## What you are asked to do:
Stop at the line containing "DFT-r2SCAN run on La₂InSi": every line of the listing from the first up to that one must be set down exactly.

━━━━━ Extracted data

Simulation summary

DFT-PBEsol run on chalcopyrite copper indium telluride finished: average volume per atom = 29.6 Å3/atom; vs experiment: volume 29.33 Å³/atom (diffraction)
DFT-PBEsol run on Sr₂FeO₃ [Immm] finished: magnetic moment per atom = 0.43 μB/atom
DFT-r2SCAN run on La₂InSi [Amm2] finished: ρ_calc = 5.910 g/cc, mean nearest-neighbor separation = 3.009 Å, cell length a = 4.282 Å, lattice constant b = 4.706 Å, c-axis lattice parameter = 11.73 Å, mean bond length between the In site and its 2 nearest neighbours = 2.762 Å
DFT-HSE06 run on tritin tetroxide [P2₁/c] finished: calculated smallest direct gap = 3.051 eV
HISS run on germanium disulfide [P3₁21], (0001) in-plane biaxial strain of +1.5% finished: calculated smallest direct gap = 3.643 eV, strain energy = 2.075 meV per atom, average in-plane stress (tensile positive) = 0.940 GPa
DFT-PBEsol run on WAlO₄ [C2/m], (001) in-plane biaxial strain of +1% finished: lowest zone-center optical phonon frequency (negative if imaginary) = 150.4 1/cm
DFT-PBEsol run on BaAu₂SnTe₄ [I222] finished: average volume per atom = 32.8 Å3/atom
DFT-r2SCAN run on tantalum diphosphide [P-1] finished: Debye temperature derived from elastic moduli = 498.9 K
DFT-r2SCAN run on BaSr₂WO₆ [C2/m] finished: me* = 0.88 m0
MS2 run on YAuZn₂Ge [I4mm] (remark: doubtful: it includes the strain energy of another functional's geometry) finished: E_form = -0.58 eV atom⁻¹
DFT-PBEsol run on ZrTiNb2N4 [Pmm2] finished: bulk modulus = 304 GPa
DFT (LDA) run on Mg₄AuCu [I422] finished: near-Fermi-level density of states (DOS, window half-width ≈ 0.2 eV) = 0.358 states/eV per atom
DFT-PBEsol run on Mg2SSe [I-42d], -3% biaxial strain in the (001) plane finished: calculated smallest direct gap = 2.890 eV
DFT-PBEsol run on Rb2PdF2Br2 [Pmm2] (remark: without LO-TO splitting) finished: highest Γ-point phonon frequency = 428 1/cm
DFT-PBEsol run on W3NbC4 [P-6m2] finished: average volume per atom = 10.5 Å3/atom
DFT-PBEsol run on barium peroxide [Immm] finished: average volume per atom = 17.8 Å3/atom; vs experiment: BaO2 (I4/mmm): volume 16.52 Å³/atom (diffraction)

Simulation summary

crystal; space group; system; method; remark; result
monoclinic NbTi3O8; P2/m, #10; +2% biaxial strain in the (010) plane; DFT (r2SCAN); doubtful; density of states within about 0.4 eV of the Fermi level 0.288 states/eV per atom
Zr3Mo3C2N4; P-3m1; -; DFT-PBE; -; density of states within about 0.4 eV of the Fermi level 0.483 states/eV per atom
monoclinic Ni3Au2Ag3Sn4; P2/m, #10; -; DFT-PBEsol; -; density of states within about 0.4 eV of the Fermi level 0.409 states/eV per atom
tetragonal NbNi9Ga2; P4/mmm, #123; -2% biaxial strain in the (001) plane; WC; doubtful: the average over energy may be far from the value at the Fermi level itself, and can even change the other way; density of states within about 0.4 eV of the Fermi level 0.532 states/eV per atom
SnZnSe2; I4/mcm; -; DFT-PBEsol; -; density of states within about 0.4 eV of the Fermi level 0.406 states/eV per atom
hexagonal ZrFe6Ge6; P6/mmm, #191; no spin; DFT-PBE; doubtful; density of states within about 0.4 eV of the Fermi level 1.443 states/eV per atom
D8m pentamolybdenum trisilicide; -; +1.5% biaxial strain in the (110) plane; DFT-PBEsol; -; "density of states within about 0.4 eV of the Fermi level 0.652 states/eV per atom; energy relative to the unstrained cell 8.996 meV/atom; mean in-plane stress, positive in tension 6.790 GPa"
monoclinic ScBAs2; Cm, #8; -; DFT (r2SCAN); -; density of states within about 0.4 eV of the Fermi level 0.222 states/eV per atom
rhombohedral TaCo3; R-3m, #166; -; MS2; -; density of states within about 0.4 eV of the Fermi level 0.745 states/eV per atom
orthorhombic TaW2O8; Amm2, #38; -; DFT-PBE; -; density of states within about 0.4 eV of the Fermi level 0.198 states/eV per atom
orthorhombic SnCdSSe; Pmc21, #26; on the lattice of SnGeSSe; rVV10; -; "density of states within about 0.4 eV of the Fermi level 0.178 states/eV per atom; highest zone-centre vibration of the computed cell 251.3 cm⁻¹"
cubic LiTe2O6; Fd-3m, #227; -; DFT-PBEsol; -; density of states within about 0.4 eV of the Fermi level 0.074 states/eV per atom
tetragonal Pb3V2O7; I4/mmm, #139; -; LAK; -; density of states within about 0.4 eV of the Fermi level 0.356 states/eV per atom
orthorhombic Au4In7Sb; Amm2, #38; -; rVV10; -; density of states within about 0.4 eV of the Fermi level 0.324 states/eV per atom
YBCO (YBa2Cu3O7); -; +2.25% shear strain between [010] and [100]; DFT-PBEsol; -; "density of states within about 0.4 eV of the Fermi level 0.313 states/eV per atom; energy relative to the unstrained cell 1.853 meV/atom; shear stress 2.024 GPa"
TaNb2N3; Amm2; -; DFT (LDA); -; density of states within about 0.4 eV of the Fermi level 0.203 states/eV per atom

━━━━━━━━━━

## Response box:
Simulation summary

DFT-PBEsol run on chalcopyrite copper indium telluride finished: average volume per atom = 29.6 Å3/atom; vs experiment: volume 29.33 Å³/atom (diffraction)
DFT-PBEsol run on Sr₂FeO₃ [Immm] finished: magnetic moment per atom = 0.43 μB/atom
DFT-r2SCAN run on La₂InSi [Amm2] finished: ρ_calc = 5.910 g/cc, mean nearest-neighbor separation = 3.009 Å, cell length a = 4.282 Å, lattice constant b = 4.706 Å, c-axis lattice parameter = 11.73 Å, mean bond length between the In site and its 2 nearest neighbours = 2.762 Å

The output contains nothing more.